On Wed 30-04-25 14:53:50, Roman Gushchin wrote:
> On Wed, Apr 30, 2025 at 09:27:39AM +0200, Michal Hocko wrote:
> > On Tue 29-04-25 21:31:35, Roman Gushchin wrote:
> > > On Tue, Apr 29, 2025 at 01:46:07PM +0200, Michal Hocko wrote:
> > > > On Mon 28-04-25 03:36:15, Roman Gushchin wrote:
> > > > > Introduce bpf_out_of_memory() bpf kfunc, which allows to declare
> > > > > an out of memory events and trigger the corresponding kernel OOM
> > > > > handling mechanism.
> > > > > 
> > > > > It takes a trusted memcg pointer (or NULL for system-wide OOMs)
> > > > > as an argument, as well as the page order.
> > > > > 
> > > > > Only one OOM can be declared and handled in the system at once,
> > > > > so if the function is called in parallel to another OOM handling,
> > > > > it bails out with -EBUSY.
> > > > 
> > > > This makes sense for the global OOM handler because concurrent handlers
> > > > are cooperative.

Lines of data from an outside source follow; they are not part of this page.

# Output of a DFT surrogate for known or invented materials (not first-principles results)

Within ML-r2SCAN+rVV10, Cl<sub>12</sub>CsH<sub>12</sub>N<sub>3</sub>Pb<sub>4</sub> [I23] is found to have an estimated E<sub>gap</sub> of 3.5 eV. Sulfur on the oxygen site in ordered Ge<sub>0.25</sub>Si<sub>0.75</sub>O<sub>2</sub> [P3<sub>2</sub>21] was studied in ML-r2SCAN with HSE06 band edges (remark: further charges may be stable), where its (0/-) thermodynamic transition level above the valence band edge equals 6.6 eV. Within ML-r²SCAN, CoN<sub>2</sub>V [P4/mmm] is found to have a formation enthalpy of -0.5 eV atom⁻¹. Within ML-r²SCAN, AlAsCaCdGe [P3m1] is found to have a high-frequency dielectric constant ε<sub>∞</sub> (r2SCAN) of 14. Within ML-r2SCAN+rVV10, amorphous aluminum-antimony-tellurium (16 at.% Al, 7 at.% Sb and 77 at.% Te) (remark: a learned potential made the glass) is found to have a ρ of 5.4 g cm⁻³. Within ML-HSE, a-La<sub>22.8</sub>Y<sub>8.9</sub>Ge<sub>6.9</sub>O<sub>61.4</sub> (remark: a learned potential made the glass) is found to have an estimated band gap including tail states of 4.9 eV. Within ML-r2SCAN+rVV10, Re(0001) [P6<sub>3</sub>/mmc]/TiAl<sub>3</sub>(101) [I4/mmm] (remark: this method failed a lab check) is found to have a work of separation per unit area of 4.6 J m⁻². Mo(110) bonded to Sr<sub>2</sub>TiO<sub>4</sub>(001) was studied in ML-r2SCAN+rVV10 with HSE06 band edges, where its Schottky barrier to the conduction band equals -0.1 eV. Zr<sub>3</sub>Fe/3C-SiC(001) was studied in ML-r2SCAN with HSE06 band edges (remark: this method failed a lab check), where its Schottky barrier to the conduction band equals 0.3 eV. Within ML-r2SCAN with HSE06's shift, amorphous Si53Al32Nb15 oxynitride with 9% N (remark: a learned potential made the glass; this method failed a lab check) is found to have an estimated E<sub>Tauc</sub> of 4.3 eV. indium in silver at 400 K was studied in ML-r²SCAN, where its intergranular segregation free energy equals -0.1 eV. Within ML-r²SCAN, TaPt3 on AlP(001) is found to have an interface energy of 0.8 J m⁻². Within ML-r²SCAN, BaIn<sub>5</sub>Rh (111) [P4/mmm] is found to have a work function Φ of 3.3 eV. Ca3La(CN2)2F5 [Cm] was studied in ML-HSE06+D3, where its estimated E<sub>gap</sub> equals 5.4 eV. AgAlHg<sub>2</sub>Se<sub>4</sub> [I-42m] was studied in ML-r2SCAN+rVV10 (remark: without LO-TO splitting), where its ω<sub>max</sub>(Γ) equals 356 cm-1. Within ML-r²SCAN, Ba<sub>2</sub>Ca<sub>3</sub>N<sub>6</sub>Si<sub>2</sub> (201) [P-1] is found to have a surface energy per unit area of 0.8 J m⁻². a-Al<sub>19.5</sub>Si<sub>18.2</sub>Sr<sub>3.7</sub>O<sub>36.9</sub>N<sub>21.7</sub> was studied in ML-HSE (remark: a learned potential made the glass), where its estimated band gap including tail states equals 4.2 eV. Within ML-HSE, Ca<sub>6</sub>Se<sub>5</sub>Te [C2/m] is found to have an estimated E<sub>gap</sub> of 2.7 eV. Within ML-r2SCAN+rVV10 with HSE06 band edges, P3m1 CuScS2(11-20) on P4/nmm LaCuOS(001) is found to have a valence band offset (CuScS<sub>2</sub> relative to LaCuOS) of -0.1 eV. Phosphorus on the silicon site in Ag<sub>2</sub>BeSe<sub>4</sub>Si [I-4] was studied in ML-HSE (remark: further charges may be stable), where its (+/0) thermodynamic transition level above the valence band edge equals 1.6 eV. Within ML-r²SCAN, F<sub>8</sub>HfNa<sub>2</sub>Pb [I-4] is found to have an effective mass of holes of 5 m_0. a Bi<sub>0.5</sub>Y<sub>0.5</sub>InO<sub>3</sub>/SrTi<sub>0.25</sub>Zr<sub>0.75</sub>O<sub>3</sub> heterostructure (substrate: PbSnO<sub>3</sub>(001)) was studied in an ML model of a dielectric-dependent hybrid+SOC (remark: this method failed a lab check), where its valence band offset (Y<sub>0.5</sub>Bi<sub>0.5</sub>InO<sub>3</sub> relative to SrZr<sub>0.75</sub>Ti<sub>0.25</sub>O<sub>3</sub>) equals 1.0 eV. ordered ZnTe<sub>0.2</sub>S<sub>0.8</sub> (120) [I-4] was studied in ML-r2SCAN+rVV10, where its IP equals 6.1 eV. the interface between TiZr and amorphous Al<sub>2</sub>O<sub>3</sub>, interfacial oxygen 2 nm⁻² was studied in ML-r²SCAN (remark: a learned potential made the glass; this method failed a lab check), where its effective work function equals 3.7 eV.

# Predictions of a model fitted to DFT for real and hypothetical materials (not simulated directly)

ML-r2SCAN with HSE06's shift gives melt-quenched amorphous Al27.7Si14.3O33.6N24.4 (remark: a learned potential made the glass; this method failed a lab check) an estimated Tauc gap of 4.91 eV.
ML-r2SCAN with HSE06's shift gives melt-quenched amorphous Zr14.1Mg11.6Ta6.5Si4O63.9 (remark: a learned potential made the glass; this method failed a lab check) an estimated Tauc gap of 5.17 eV.
ML-r2SCAN with HSE06's shift gives melt-quenched amorphous Ta26Ba4.6O69.5 (remark: a learned potential made the glass; this method failed a lab check) an estimated Tauc gap of 4.72 eV.
ML-r2SCAN with HSE06's shift gives melt-quenched amorphous Zr23.7Hf7.9Al4.3O53.2N10.9 (remark: a learned potential made the glass; this method failed a lab check) an estimated Tauc gap of 3.85 eV.
ML-r2SCAN with HSE06's shift gives melt-quenched amorphous Nb23.8Al6.7O69.5 (remark: a learned potential made the glass; this method failed a lab check) an estimated Tauc gap of 4.24 eV.
ML-r2SCAN with HSE06's shift gives melt-quenched amorphous Si15Te11.1B8.7O65.2 (remark: a learned potential made the glass; this method failed a lab check) an estimated Tauc gap of 4.08 eV.
ML-r2SCAN with HSE06's shift gives melt-quenched amorphous Ge27.3Ti6O66.7 (remark: a learned potential made the glass; this method failed a lab check) an estimated Tauc gap of 4.94 eV.
ML-r2SCAN with HSE06's shift gives amorphous In64Se36 (remark: a learned potential made the glass; this method failed a lab check) an estimated Tauc gap of 0.46 eV.
ML-r2SCAN with HSE06's shift gives melt-quenched amorphous GeAsSbTe (atomic ratio Ge:As:Sb:Te = 8:4:35:53) (remark: a learned potential made the glass; this method failed a lab check) an estimated Tauc gap of 0.60 eV.
ML-r2SCAN with HSE06's shift predicts that amorphous Te63Ta21Si16 oxide (remark: a learned potential made the glass; this method failed a lab check) has an estimated Tauc gap of 3.79 eV.
ML-r2SCAN with HSE06's shift predicts that amorphous Si39B38Y23 oxynitride with 25% N (remark: a learned potential made the glass; this method failed a lab check) has an estimated Tauc gap of 5.14 eV.
ML-r2SCAN with HSE06's shift gives melt-quenched amorphous La20.3Ta14.1O65.6 (remark: a learned potential made the glass; this method failed a lab check) an estimated Tauc gap of 5.14 eV.
ML-r2SCAN with HSE06's shift predicts that melt-quenched amorphous Ti19.2Bi17O63.8 (remark: a learned potential made the glass; this method failed a lab check) has an estimated Tauc gap of 3.61 eV.
ML-r2SCAN with HSE06's shift gives melt-quenched amorphous Al36.7Zr2.8O60.6 (remark: a learned potential made the glass; this method failed a lab check) an estimated Tauc gap of 5.70 eV.
ML-r2SCAN with HSE06's shift gives melt-quenched amorphous AsSbTe (atomic ratio As:Sb:Te = 23:6:71) (remark: a learned potential made the glass; this method failed a lab check) an estimated Tauc gap of 0.57 eV.
ML-r2SCAN with HSE06's shift predicts that amorphous Sr43Sb14Se29Te14 (remark: a learned potential made the glass; this method failed a lab check) has an estimated Tauc gap of 1.73 eV.
ML-r2SCAN with HSE06's shift gives melt-quenched amorphous Mg28.8La16.9O54.2 (remark: a learned potential made the glass; this method failed a lab check) an estimated Tauc gap of 4.97 eV.
ML-r2SCAN with HSE06's shift gives amorphous Al84Ba16 oxynitride with 16% N (remark: a learned potential made the glass; this method failed a lab check) an estimated Tauc gap of 4.77 eV.
ML-r2SCAN with HSE06's shift predicts that amorphous Hf60Si18Al13Ti9 oxide (remark: a learned potential made the glass; this method failed a lab check) has an estimated Tauc gap of 4.43 eV.
ML-r2SCAN with HSE06's shift gives melt-quenched amorphous ZrTeSe (atomic ratio Zr:Te:Se = 8:66:26) (remark: a learned potential made the glass; this method failed a lab check) an estimated Tauc gap of 0.66 eV.
ML-r2SCAN with HSE06's shift predicts that amorphous Ta41Al31Hf28 oxide (remark: a learned potential made the glass; this method failed a lab check) has an estimated Tauc gap of 4.91 eV.
ML-r2SCAN with HSE06's shift gives melt-quenched amorphous Al19Te17.5O63.5 (remark: a learned potential made the glass; this method failed a lab check) an estimated Tauc gap of 3.92 eV.
ML-r2SCAN with HSE06's shift predicts that melt-quenched amorphous AsSbPTe (atomic ratio As:Sb:P:Te = 9:70:7:14) (remark: a learned potential made the glass; this method failed a lab check) has an estimated Tauc gap of 0.27 eV.
ML-r2SCAN with HSE06's shift predicts that amorphous Ge29S40Se31 (remark: a learned potential made the glass; this method failed a lab check) has an estimated Tauc gap of 2.00 eV.
ML-r2SCAN with HSE06's shift predicts that amorphous Ti81Mg19 oxide (remark: a learned potential made the glass; this method failed a lab check) has an estimated Tauc gap of 4.10 eV.
ML-r2SCAN with HSE06's shift gives melt-quenched amorphous Al17.8Y14.7Hf6.2O61.2 (remark: a learned potential made the glass; this method failed a lab check) an estimated Tauc gap of 5.76 eV.
ML-r2SCAN with HSE06's shift predicts that amorphous Si37La24B24Cu15 oxide (remark: a learned potential made the glass; this method failed a lab check) has an estimated Tauc gap of 4.99 eV.
ML-r2SCAN with HSE06's shift predicts that melt-quenched amorphous In34.8Ti4.3O60.9 (remark: a learned potential made the glass; this method failed a lab check) has an estimated Tauc gap of 2.44 eV.
ML-r2SCAN with HSE06's shift gives melt-quenched amorphous GaSnSb (atomic ratio Ga:Sn:Sb = 23:13:64) (remark: a learned potential made the glass; this method failed a lab check) an estimated Tauc gap of 0.27 eV.
ML-r2SCAN with HSE06's shift predicts that melt-quenched amorphous SnTaAgSe (atomic ratio Sn:Ta:Ag:Se = 14:13:9:64) (remark: a learned potential made the glass; this method failed a lab check) has an estimated Tauc gap of 1.22 eV.
ML-r2SCAN with HSE06's shift gives amorphous Ge47Si21Se20S12 (remark: a learned potential made the glass; this method failed a lab check) an estimated Tauc gap of 0.85 eV.
ML-r2SCAN with HSE06's shift predicts that melt-quenched amorphous TiSe (atomic ratio Ti:Se = 23:77) (remark: a learned potential made the glass; this method failed a lab check) has an estimated Tauc gap of 1.49 eV.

But is this really correct for memcg ooms which could
> > > > happen for different hierarchies? Currently we do block on oom_lock in
> > > > that case to make sure one oom doesn't starve others. Do we want the
> > > > same behavior for custom OOM handlers?
> > > 
> > > It's a good point and I had similar thoughts when I was working on it.
> > > But I think it's orthogonal to the customization of the oom handling.
> > > Even for the existing oom killer it makes no sense to serialize memcg ooms
> > > in independent memcg subtrees. But I'm worried about the dmesg reporting,
> > > it can become really messy for 2+ concurrent OOMs.
> > > 
> > > Also, some memory can be shared, so one OOM can eliminate a need for another
> > > OOM, even if they look independent.
> > > 
> > > So my conclusion here is to leave things as they are until we'll get signs
> > > of real world problems with the (lack of) concurrency between ooms.
> > 
> > How do we learn about that happening though? I do not think we have any
> > counters to watch to suspect that some oom handlers cannot run.
> 
> The bpf program which declares an OOM can handle this: e.g. retry, wait
> and retry, etc. We can also try to mimick the existing behavior and wait
> on oom_lock (potentially splitting it into multiple locks to support
> concurrent ooms in various memcgs). Do you think it's preferable?

Yes, I would just provide different callbacks for global and memcg ooms
and do the blockin for the latter. It will be consistent with the in
kernel implementation (therefore less surprising behavior).

-- 
Michal Hocko
SUSE Labs